Harvard Law School Dean Martha L. Minow defended race-based affirmative action for law school admissions in an amici curiae brief filed for the the upcoming U.S. Supreme Court case Fisher vs. University of Texas at Austin.
Counsel for Minow and Yale Law School Dean Robert C. Post ’69 filed the brief last week. Harvard has also submitted an amicus brief for the Fisher case offering similar pro-affirmative action argument.
In 2008, Abigail N. Fisher—who is a white woman—brought a suit against the University of Texas at Austin after being denied admission alleging that Texas’s admissions department discriminates based on race.

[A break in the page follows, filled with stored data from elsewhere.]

Se -9.892 -1.89 -11.539
Se -24.751 0.962 -11.526
Se -21.454 0.956 -11.527
Se -18.142 0.956 -11.525
Se -14.838 0.953 -11.526
Se -11.53 0.952 -11.541
Se -19.794 3.792 -11.541
Se -16.481 3.805 -11.545
Se -8.132 1.022 -11.414
W -14.817 -6.698 -9.864
Fe -18.043 -6.607 -9.864
W -26.398 -3.81 -9.864
W -23.101 -3.804 -9.864
W -19.861 -3.761 -9.864
W -16.509 -3.764 -9.864
W -13.204 -3.813 -9.864
W -18.145 -0.95 -9.864
W -14.85 -0.952 -9.864
W -8.23 -0.999 -9.864
W -24.755 -0.946 -9.864
W -21.443 -0.947 -9.864
W -11.534 -0.943 -9.864
W -23.101 1.921 -9.864
W -19.801 1.904 -9.864
W -16.486 1.913 -9.864
W -13.181 1.897 -9.864
W -9.932 1.949 -9.864
W -18.139 4.688 -9.864
Se -16.532 -7.619 -8.274
Se -18.166 -4.79 -8.275
Se -8.132 1.022 -8.315
Se -14.868 -4.771 -8.211
Se -11.551 -4.754 -8.201
Se -21.465 -4.746 -8.187
Se -26.389 -1.914 -8.187
Se -23.102 -1.895 -8.202
Se -19.796 -1.885 -8.184
Se -16.501 -1.888 -8.186
Se -13.194 -1.904 -8.206
Se -9.892 -1.89 -8.189
Se -21.454 0.956 -8.201
Se -18.142 0.956 -8.203
Se -14.838 0.953 -8.202
Se -11.53 0.952 -8.187
Se -19.794 3.792 -8.188
Se -16.482 3.805 -8.183
Se -13.197 3.808 -8.203
Se -14.851 -6.669 -4.952
Se -11.55 -6.668 -4.953
Se -23.101 -3.811 -4.951
Se -19.799 -3.811 -4.952
Se -16.502 -3.811 -4.952
Se -13.201 -3.811 -4.952
Se -9.899 -3.81 -4.951
Se -21.45 -0.952 -4.951
Se -18.15 -0.952 -4.951
Se -14.85 -0.953 -4.951
Se -11.55 -0.953 -4.951
Se -4.949 -0.951 -4.95
Se -8.249 -0.95 -4.952
Se -16.5 1.906 -4.95
Se -13.2 1.906 -4.951
Se -9.897 1.905 -4.953
Se -18.149 -6.669 -4.949
Se -19.801 1.904 -4.95
Se -14.849 4.763 -4.95
W -13.199 -7.62 -3.289
W -21.45 -4.763 -3.288
W -18.15 -4.763 -3.287
W -14.85 -4.763 -3.288
W -11.55 -4.763 -3.289
W -8.251 -4.764 -3.286
W -23.1 -1.904 -3.289
W -19.8 -1.905 -3.288
W -16.5 -1.905 -3.288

In 2013, the Supreme Court ruled that a lower court had failed to apply the proper standard of scrutiny in examining the university’s admissions policies. A circuit court then ruled in favor of the university, but Fisher appealed the verdict and the Court has decided to rehear the case, with oral arguments scheduled for December.
In 32-page brief, which was penned by their counsel, Minow and Post contend that law schools should continue to consider race as a factor in a holistic admissions process and that a ruling to the contrary would have “devastating” educational consequences.

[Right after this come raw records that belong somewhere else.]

Hf 1.11 4.787 18.41
O 7.905 3.353 18.55
O 1.775 8.626 18.514
O 7.937 9.145 18.521
Hf 10.061 8.828 18.704
O 2.751 5.926 18.802
O 6.961 6.175 18.78
Hf 0.732 1.738 18.921
O 2.304 3.193 19.004
O 2.427 0.611 19.1
Hf 3.937 2.026 19.15
Hf 4.671 5.552 19.064
Hf 8.585 5.052 19.201
Hf 3.465 9.298 19.293
Sr 7.638 1.07 19.44
O 10.106 7.083 19.648
O 4.993 0.285 19.713
O 5.028 3.677 19.695
O 10.35 3.714 19.737
O 4.931 7.44 19.723
O 10.192 0.177 19.801
O 3.681 1.946 21.363
O 8.931 1.946 21.366
O 3.681 5.448 21.363
O 8.931 5.447 21.365
O 3.682 8.946 21.362
O 8.932 8.944 21.364
O 0.959 1.943 21.565
O 6.21 1.945 21.561
O 0.959 5.443 21.563
O 6.21 5.444 21.56
O 0.96 8.944 21.562
O 6.21 8.946 21.559
Hf 5.099 0.196 21.847
Hf 10.349 0.191 21.85
Hf 5.098 3.696 21.846
Hf 5.098 7.195 21.845
Hf 10.347 3.692 21.851
Hf 10.347 7.192 21.85
Hf 2.435 1.943 22.95
Hf 2.435 5.442 22.95
Hf 2.436 8.941 22.949
Hf 7.683 8.944 22.949
Hf 7.684 1.944 22.95
Hf 7.684 5.444 22.95
O 3.732 0.194 23.319
O 8.981 0.193 23.323
O 3.73 3.695 23.318
O 8.98 3.696 23.324
O 3.731 7.195 23.321
O 8.98 7.195 23.325
O 1.29 0.192 23.375
O 6.539 0.196 23.372
O 1.29 3.693 23.378
O 6.539 3.696 23.373
O 1.291 7.193 23.375
O 6.54 7.195 23.372

A slab (Gd2Hf24O105Si24Sr6), relaxed in r2SCAN:
161
Lattice="10.5 0 0 0 10.5 0 0 0 29" pbc="T T F"
O 2.559 4.74 5.217
O 4.433 6.752 5.231
O 5.259 4.156 5.287
O 10.474 4.151 5.554
Si 4.066 5.213 5.665
O 2.59 8.597 5.663
O 5.133 9.379 5.727
O 5.955 1.586 5.771
O 10.284 9.016 5.942
O 7.864 3.404 5.965
Si 4.122 8.143 6.07
Si 6.244 3.152 6.151
Si 1.242 4.993 6.169
O 0.971 6.608 6.2
O 7.634 10.082 6.228
Si 6.064 0.06 6.385
Si 1.165 8.214 6.371
Si 9.262 3.897 6.629
Si 8.955 9.348 6.867
O 3.843 5.244 7.264
O 9.126 5.378 7.271
O 8.441 7.936 7.441
O 5.896 3.523 7.697
O 1.379 4.453 7.72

“It is neither feasible nor desirable to ignore race in the evaluation of an applicant’s file,” the deans argue. "Later, it continues “It would be as arbitrary and misleading as ignoring an applicant’s college major or the quality of an applicant’s undergraduate training or whether English is an applicant’s first language.”
While the brief states that neither Minow nor Post represent the position of their respective law schools, its arguments supporting affirmative action are similar to those expressed by Harvard in its amicus brief from last week. Namely, Minow and Post argue that holistic admissions allow their schools to select the best students and create an effective learning environment.
“Each year, therefore, we aspire to assemble a student body in which the potential for students to learn from and with each other is maximized,” the brief reads. “This requires selecting a class in which students have different points of view, are committed to diverse aspirations, and have complementary strengths.”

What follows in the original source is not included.